In Morocco, Scientists have discovered fossils of primitive cousins of T. rex that had short bulldog snouts and even shorter arms. These two new dinosaur species belong to the Abelisauridae family, which were carnivorous dinosaurs that were counterparts to the tyrannosaurs of the Northern Hemisphere. They lived at the end of the Cretaceous period and showed that dinosaurs were diverse in Africa just before their mass extinction by an asteroid 66 million years ago.
Morocco was home to diverse dinosaur species just before a giant asteroid struck the Cretaceous’s end, ending the dinosaurs’ age. Two new Cretaceous-era dinosaur species have been discovered in Morocco, just outside Casablanca. Both belonged to a family of primitive carnivorous dinosaurs called abelisaurs and lived alongside the much larger Chenanisaurus barbaricus. One species, discovered near the village of Sidi Daoui, is represented by a foot bone from a predator about two and a half meters (eight feet) long. The other is the shin bone of a carnivore that grew to be around five meters (15 feet) long and came from nearby Sidi Chennane.
There are five different species represented by the few dinosaur fossils recovered so far: a duckbill dinosaur called Ajnabia, a titanosaur with a long neck, the giant abelisaur Chenanisaurus, and now two new abelisaurs.
Dr. Nick Longrich from the Milner Centre for Evolution at the University of Bath, who led the study, said, “It’s a shallow, tropical sea full of plesiosaurs, mosasaurs, and sharks. It’s not exactly where you’d expect to find many dinosaurs. But we’re finding them.”
The region is rich in fossils, providing the best picture of African dinosaurs from the end of the age of dinosaurs. Paleontologists often recover fossils from new species, suggesting the beds host an extremely diverse dinosaur fauna.

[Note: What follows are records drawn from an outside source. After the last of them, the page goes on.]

# Output of a DFT surrogate (not first-principles results)

With ML-r2SCAN + SOC, we obtain for ordered Cs0.5K0.5ClO4 in R-3m, No. 166 a conduction spin splitting coefficient α of 0.0000 eV Å.

With ML-r2SCAN + SOC, we obtain for ordered Cs1.5Rb0.5H2AuI in C2, No. 5 a conduction spin splitting coefficient α of 0.1787 eV Å.

With ML-r2SCAN + SOC, we obtain for NpCd3Ge3AuCl18 in R-3m, No. 166 a conduction spin splitting coefficient α of 0.0000 eV Å.

Calculations on SrLiScS3 in P2_1/m, No. 11 with ML-r2SCAN + SOC yield a conduction spin splitting coefficient α of 0.0000 eV Å.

Estimates, from a fitted model

For each compound: ML-estimated Debye characteristic temperature [kelvin]; ML-estimated volume per atom [Å³]; ML-estimated thermal conductivity k [W m⁻¹ K⁻¹]; ML-estimated Hill shear modulus [GPa]
NaSbNi 234, 22, 15.2, 19.8
Na3CoSe3 202, 24, 1.04, 10.6
La3(B3Pt4)2 309, 14.8, 20.8, 71
Nb20.4Ru5.7Ge2.925Ga0.975 392, 16.6, 10.8, 94
cubic ErRu2Ga20 (Fd-3m) 292, 17.5, 13.6, 42.3
LaP12Ir4 439, 15.9, 7.9, 100
In0.9Tl0.1F3 255, 14.5, 3.45, 20.2
Sc0.5In0.5 264, 23, 30.6, 29.5
Zr5FeSb2 303, 21, 6.9, 62
NbAlFe2 578, 13.0, 19.9, 139
LaIrB3 422, 12.6, 13.0, 106
orthorhombic KZnH3N2 (Pnma) 351, 12.4, 2.57, 17.9
CdPt3C6H9 229, 10.8, 2.72, 12.4
CaPtPb0.9Sb0.1 180, 23, 13.6, 24.4
Na3MoN3 389, 15.2, 4.07, 26.9
LaTa2Mo 191, 21, 12.8, 37.3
NaC6O3NH2Cl2 (P-1), sodium diffusing interstitially, ion charge: 1, path: the easiest by ML-r²SCAN+rVV10 on a learned potential's paths → barrier height for migration 0.4 eV
Ti2C (R-3m), titanium diffusion via vacancies, path: the easiest by ML-r²SCAN+rVV10 on a learned potential's paths → barrier height for migration 2.4 eV
SrSnO3 (Pnma), O migration by the vacancy mechanism, charge: -2, path: the easiest by ML-r²SCAN on a learned potential's paths → barrier height for migration 0.8 eV
Ca16MnV15O48 (P-1), vanadium diffusion via vacancies, ion charge: 2, path: the easiest by ML-r²SCAN+U on a learned potential's paths → barrier height for migration 2.8 eV
Cd4Te3S (P-43m), Cd migration by the interstitial mechanism, charge: 2, path: the easiest by ML-HSE06 on a learned potential's paths → barrier height for migration 0.5 eV
Sr4SnO6 (R-3c), strontium diffusion via vacancies, ion charge: 2, path: the easiest by ML-HSE06 on a learned potential's paths → barrier height for migration 1.3 eV
Ti5Ga2C3 (R-3m), titanium diffusion via vacancies, path: the easiest by ML-r²SCAN on a learned potential's paths → barrier height for migration 3.4 eV
Ba2BeWN4 (Fddd), Be migration by the interstitial mechanism, charge: 2, path: the easiest by ML-r²SCAN on a learned potential's paths → barrier height for migration 1.0 eV
CdZn3Se4 (P-43m), zinc diffusing interstitially, ion charge: 2, path: the easiest by ML-HSE06 on a learned potential's paths → barrier height for migration 0.8 eV
Ga8SbAs7 (F-43m), gallium diffusion via vacancies, ion charge: 3, path: the easiest by ML-HSE06 on a learned potential's paths → barrier height for migration 2.0 eV
Ca3V2O8 (Cmce), calcium diffusion via vacancies, ion charge: 2, path: the easiest by ML-HSE06 on a learned potential's paths → barrier height for migration 1.1 eV
TiMo7N7 (Pm-3m), nitrogen diffusion via vacancies, path: the easiest by ML-r²SCAN on a learned potential's paths → barrier height for migration 2.0 eV
InNbO4 (C2/m), indium diffusion via vacancies, ion charge: 3, path: the easiest by ML-HSE06 on a learned potential's paths → barrier height for migration 1.6 eV
LaY3Ru (P-1), lanthanum diffusion via vacancies, path: the easiest by ML-r²SCAN on a learned potential's paths → barrier height for migration 0.9 eV
Ba8Nb8S21O7 (C2/c), barium diffusion via vacancies, ion charge: 2, path: the easiest by ML-r²SCAN on a learned potential's paths → barrier height for migration 1.2 eV
CuAu7O16 (Pnma), oxygen diffusion via vacancies, ion charge: -2, path: the easiest by ML-r²SCAN+U on a learned potential's paths → barrier height for migration 1.2 eV
IrSbTe (P213), tellurium diffusing interstitially, path: the easiest by ML-r²SCAN on a learned potential's paths → barrier height for migration 1.1 eV
ZnGa2S4 (I-4), S migration by the interstitial mechanism, path: the easiest by ML-r²SCAN+rVV10 on a learned potential's paths → barrier height for migration 0.6 eV
BiScS3 (R3c), sulfur diffusion via vacancies, ion charge: -2, path: the easiest by ML-r²SCAN on a learned potential's paths → barrier height for migration 0.6 eV
Rb2PdPt (P21/m), rubidium diffusing interstitially, path: the easiest by ML-r²SCAN on a learned potential's paths → barrier height for migration 0.2 eV
HoInO3 (Pnma), oxygen diffusion via vacancies, ion charge: -2, path: the easiest by ML-r²SCAN on a learned potential's paths → barrier height for migration 0.4 eV
Hf10C9 (C2/c), hafnium diffusion via vacancies, path: the easiest by ML-r²SCAN on a learned potential's paths → barrier height for migration 4.0 eV
BaAlNbO5 (C2/c), aluminum diffusion via vacancies, ion charge: 2, path: the easiest by ML-HSE06 on a learned potential's paths → barrier height for migration 1.9 eV
La4PtO8 (Cmmm), lanthanum diffusion via vacancies, ion charge: 1, path: the easiest by ML-r²SCAN on a learned potential's paths → barrier height for migration 1.8 eV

1. tetragonal ErAgMo₃O₁₁ [I4̄, #82]: ML-r2SCANh (remark: without LO-TO splitting) highest phonon wavenumber at q = 0 (without LO–TO splitting) 957 cm⁻¹
2. monoclinic VO(TeO₃) [P2₁/c, #14]: ML-r2SCAN+U CBM effective mass 3 m₀
3. rhombohedral silicon(IV) oxide (SiO₂) [R3̄m, #166], (0001) face: ML-r²SCAN E_surf 0.7 J m-2
4. a-As₃₀Te₂₈Se₂₃Si₁₉: ML-r2SCAN+rVV10 (remark: a learned potential made the glass) ρ 4.3 g/cm3
5. rhombohedral Ca₅Cr₂Ge₂O₁₃ [R3m, #160]: ML-r²SCAN shear elastic modulus 83 GPa
6. monoclinic Zn₂FeAsO₆ [C2/c, #15], temp. 300 K: ML-r²SCAN kL (no isotope scattering) 11 W/(m K)
7. trigonal Nb₂TcAs₃S₆ [P3̄m1, #164]: ML-r2SCAN+rVV10 bulk modulus B 48 GPa
8. rhombohedral LaAu₃Al₇ [R3̄c, #167]: ML-r²SCAN predicted energy gap 0.0 eV
9. Al₂O₃–NiSb interface: ML-r²SCAN (remark: a learned potential made the glass; this method failed a lab check) effective gate work function φm,eff 4.8 eV
10. orthorhombic UHf₄N₆ [Cmcm, #63], neutral N vacancy, under nitrogen-rich conditions: ML-r²SCAN E_f 3.8 eV
11. CaAg(010) (Cmcm)/WN(101̄2) (P6̄m2) interface, lattice match 4: ML-r2SCAN+rVV10 (remark: this method failed a lab check) work of separation 2.4 J m-2
12. Cd2In2S [R-3m], (10-14) surface: ML-r2SCAN+rVV10 WF 3.9 eV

Dr. Longrich said, “We also have other fossils, but they’re currently under study. So we can’t say much about them now, except that this was an amazingly diverse dinosaur fauna.”
The last dinosaurs vanished around 66 million years ago, along with up to 90% of all species on the earth, including mosasaurs, plesiosaurs, pterosaurs, and ammonites. More than two hundred years have passed since scientists debated the extinction pattern and its causes at the end of the Cretaceous.
The researcher said, “It also grew colder near the end, so it might not be surprising if dinosaurs at higher latitudes became less diverse. But we don’t know much about dinosaurs from lower latitudes.”
Moroccan dinosaurs thrived in North Africa till the end. The end of the Cretaceous in western North America appears less diversified. However, it’s unclear whether this is true globally. Dinosaur remains in Morocco convey the same messages as numerous marine reptile remains, showing that biodiversity was not declining but relatively diversified.
Nour-Eddine Jalil, a professor at the Natural History Museum and a researcher at Universite Cadi Ayyad in Morocco, who was a co-author on the paper, said, “When T. rex reigned as a mega predator in North America, abelisaurs sat at the top of the food chains in North Africa.”